- **Task details**: List every abbreviation that the ParallelCluster text gives in parentheses directly after its spelled-out form, together with that form.

- **Text block**:
******************************
ParallelCluster Knowledge Transfer#

Warning

The documentation on this page is exclusively meant to assist during the development of the ParallelCluster Provisioner in the future.

AWS ParallelCluster is an open-source cluster management tool that allows any organization to deploy High Performance Computing (HPC) clusters on AWS. The tool provides a high-level abstraction / representation for provisioning resources via CloudFormation in an automated and secure manner. It also supports multiple instance types from AWS EC2 and job schedulers such as SLURM.

In the context of the Blue Brain Project, we have utilized ParallelCluster to deploy a proof-of-concept HPC cluster¹. This cluster is purposely configured to mimic the hardware configuration of the Blue Brain 5 supercomputer, allowing us to evaluate different aspects of running on AWS such as performance, operational costs, and more. In addition, it provided us with the opportunity to envision how the Blue Brain Project could run in any Cloud service in the future and to evaluate new hardware (e.g., AMD's 4th generation EPYC processors).

We also took the opportunity to investigate how parallel file systems like Lustre FSx could benefit through some novel features such as the Lustre Hierarchical Storage Management (HSM) service. In particular, we configured the filesystem to map two S3 buckets via Data Repository Associations (S3-DRA) and expose the content in Lustre FSx². Other storage technologies, such as EFS, were employed to store the home directories and other related resources.
******************************
- **Given data**:
0.8702], ["Tm", 0.4257, 0.7674, 0.9156], ["O", 0.1227, 0.618, 0.5936], ["O", 0.1027, 0.1973, 0.7869], ["O", 0.3857, 0.5393, 0.6689], ["O", 0.1139, 0.592, 0.5111], ["O", 0.2996, 0.0778, 0.8302], ["O", 0.0811, 0.9852, 0.9027], ["Tm", 0.6907, 0.6669, 0.926], ["O", 0.8477, 0.9239, 0.8616], ["O", 0.0271, 0.8102, 0.5645], ["Hf", 0.7256, 0.4662, 0.8518], ["O", 0.6369, 0.3079, 0.5586], ["O", 0.7391, 0.4359, 0.6768], ["Tm", 0.8391, 0.4154, 0.7366], ["O", 0.3336, 0.3864, 0.6031], ["O", 0.3844, 0.0958, 0.6374], ["O", 0.4404, 0.5204, 0.7495], ["O", 0.4082, 0.4313, 0.5224], ["O", 0.8714, 0.3432, 0.991], ["O", 0.641, 0.1514, 0.6181], ["O", 0.196, 0.2188, 0.659], ["O", 0.7761, 0.2119, 0.8383], ["O", 0.6017, 0.2943, 0.7317], ["Tm", 0.5217, 0.1713, 0.6743], ["O", 0.0512, 0.7887, 0.9545], ["Tm", 0.6411, 0.6693, 0.5551], ["Hf", 0.1181, 0.6662, 0.9134], ["O", 0.7786, 0.6365, 0.8558], ["O", 0.2031, 0.5235, 0.9313], ["Hf", 0.1034, 0.719, 0.8108], ["O", 0.0814, 0.3548, 0.5285], ["O", 0.4039, 0.3184, 0.6905], ["O", 0.2672, 0.1785, 0.5491], ["O", 0.8586, 0.8904, 0.6338], ["O", 0.908, 0.5949, 0.6105], ["O", 0.224, 0.4159, 0.8042], ["Hf", 0.4827, 0.6868, 0.6436], ["Hf", 0.7254, 0.3138, 0.6268], ["O", 0.888, 0.9206, 0.4929], ["O", 0.1879, 0.5424, 0.6947], ["O", 0.8537, 0.2508, 0.7614], ["O", 0.5219, 0.2348, 0.9318], ["Hf", 0.2517, 0.2431, 0.8155], ["O", 0.7134, 0.4994, 0.5941], ["O", 0.8703, 0.4031, 0.8764], ["Tm", 0.4442, 0.1273, 0.8816], ["Hf", 0.7484, 0.5942, 0.6509], ["Hf", 0.6557, 0.0981, 0.5566], ["O", 0.6386, 0.1188, 0.4911], ["O", 0.5436, 0.6973, 0.9629], ["O", 0.494, 0.8724, 0.6271]]}, "definitions": "The barrier for holes is the channel's valence edge less the insulator's, and that for electrons is the insulator's conduction edge less the channel's. By our own rule, the glass's valence edge passes over one filled level for every 20 anions, which in oxides usually puts it 0.2 to 0.7 eV under the highest, and with nitrogen can put it further. Its conduction edge passes over up to as many empty levels that are spread over fewer than ten atoms.", "run_times": ["r²SCAN and HSE06 on the channel's crystal in our DFT code (8 atoms): 279 s on 16 vCPUs (AMD EPYC).", "melt, quench and vibrations of the glass with PET-MAD, 6 runs (97 atoms): 1,733 to 1,949 s each on 4 vCPUs (AMD EPYC).", "r²SCAN relaxation of the glass in our DFT code, 6 runs (97 atoms): 218 to 363 s each on 16 vCPUs (Intel Xeon).", "levels of the glass in our DFT code, once with HSE06 and twice with dielectric-dependent PBE0, 6 runs (97 atoms): 447 to 944 s each on 16 vCPUs (AMD EPYC, Intel Xeon).", "melt and quench of the insulator on the channel with PET-MAD, 10 runs (234 atoms): 416 to 1,401 s each on 16 vCPUs (AMD EPYC, Intel Xeon).", "r²SCAN relaxation of the stack in our DFT code, 10 runs (234 atoms): 412 to 1,398 s each on 16 vCPUs (Intel Xeon)."]}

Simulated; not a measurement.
{"formula": "Pd2Al", "space_group": "Pnma", "property": "relaxed structure and ground state", "method": {"name": "PBEsol", "program": "VASP 6.6.1", "in_general": "The crystal is relaxed with density functional theory in VASP, a plane-wave PAW code, using PBEsol, a GGA functional, with spin. DFT starts from a learned potential's guess (PET-MAD or PET-OMat) where that lies near the starting structure, and from the starting structure too where the guess goes far. A few collinear magnetic orders are tried wherever a moment survives, and the relaxation keeps the starting symmetry unless such an order lowers it. All this is at 0 K, for perfectly ordered crystals, without zero-point energy, spin–orbit coupling, a Hubbard U or long-range dispersion forces. VASP gives the energies, forces and stresses, and our own optimiser moves the atoms and the cell, with the stress corrected for the finite cutoff."}, "values": {"volume_Å3_per_atom": 14.14, "density_g_per_cm3": 9.39, "formation_energy_eV_per_atom": -0.848, "band_gap_eV": 0.0, "magnetic_order": "none"}, "structure": {"cell": {"a": 5.387, "b": 4.051, "c": 7.778}, "sites": [["Pd", "4c", 0.0429, 0.25, 0.2134], ["Pd", "4c", 0.166, 0.25, 0.5667], ["Al", "4c", 0.1941, 0.25, 0.8951]], "relaxed_in": "PBEsol", "starting_structure": "a calculated one from the Materials Project", "before_relaxation": {"space_group": "Pnma", "cell": {"a": 5.42, "b": 4.072, "c": 7.813}, "sites": [["Pd", "4c", 0.0426, 0.25, 0.2118], ["Pd", "4c", 0.1658, 0.25, 0.5661], ["Al", "4c", 0.1946, 0.25, 0.8949]]}}, "notes_on_the_results": {"notes": ["Relaxed Pd₂Al: space group Pnma, 12 atoms in the primitive cell, 14.14 Å³ per atom, 9.39 g/cm³", "Neighbours: Pd1 has 5 Al (2 at 2.54, 1 at 2.61 and 2 at 2.85 Å) and 8 Pd at 2.75 to 2.98 Å. Pd2 has 5 Al (2 at 2.54, 2 at 2.56 and 1 at 2.86 Å) and 8 Pd at 2.80 to 2.98 Å. Al has 10 Pd at 2.54 to 2.86 Å. The shortest Al–Al distance is 3.34 Å.", "Formation energy: −0.848 eV per atom, from fcc Pd (space group Fm-3m, ferromagnetic in PBEsol, unlike the real metal) and fcc Al (space group Fm-3m).", "Magnetism: no moments. No lower state came from starting with parallel spins.", "Band gap (PBEsol): none, so it is a metal. The density of states at the Fermi level, averaged over about 0.1 eV, is 0.40 per eV per atom."]}, "run_times": {"this_calculation": ["VASP, PBEsol single point, 4 runs (12 atoms): from 54 s (140 k-points, light settings) to 1.8 min (280 k-points) on 16 vCPUs (AMD EPYC), summing to 5.2 min.", "The learned potential PET-OMat, finite-difference Hessian to precondition DFT's relaxation (12 atoms): 11 s on 4 vCPUs (AMD EPYC).", "VASP, PBEsol relaxation (12 atoms, 120 k-points, 3 steps): 2.9 min on 16 vCPUs (AMD EPYC).", "VASP, PBEsol single point with band energies (12 atoms, 280 k-points, bands at 150 k-points): 4.1 min on 16 vCPUs (AMD EPYC).", "Together these used 3.3 vCPU-hours."]}}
******************************
- **Written solution**:
HPC: High Performance Computing
HSM: Hierarchical Storage Management
S3-DRA: Data Repository Associations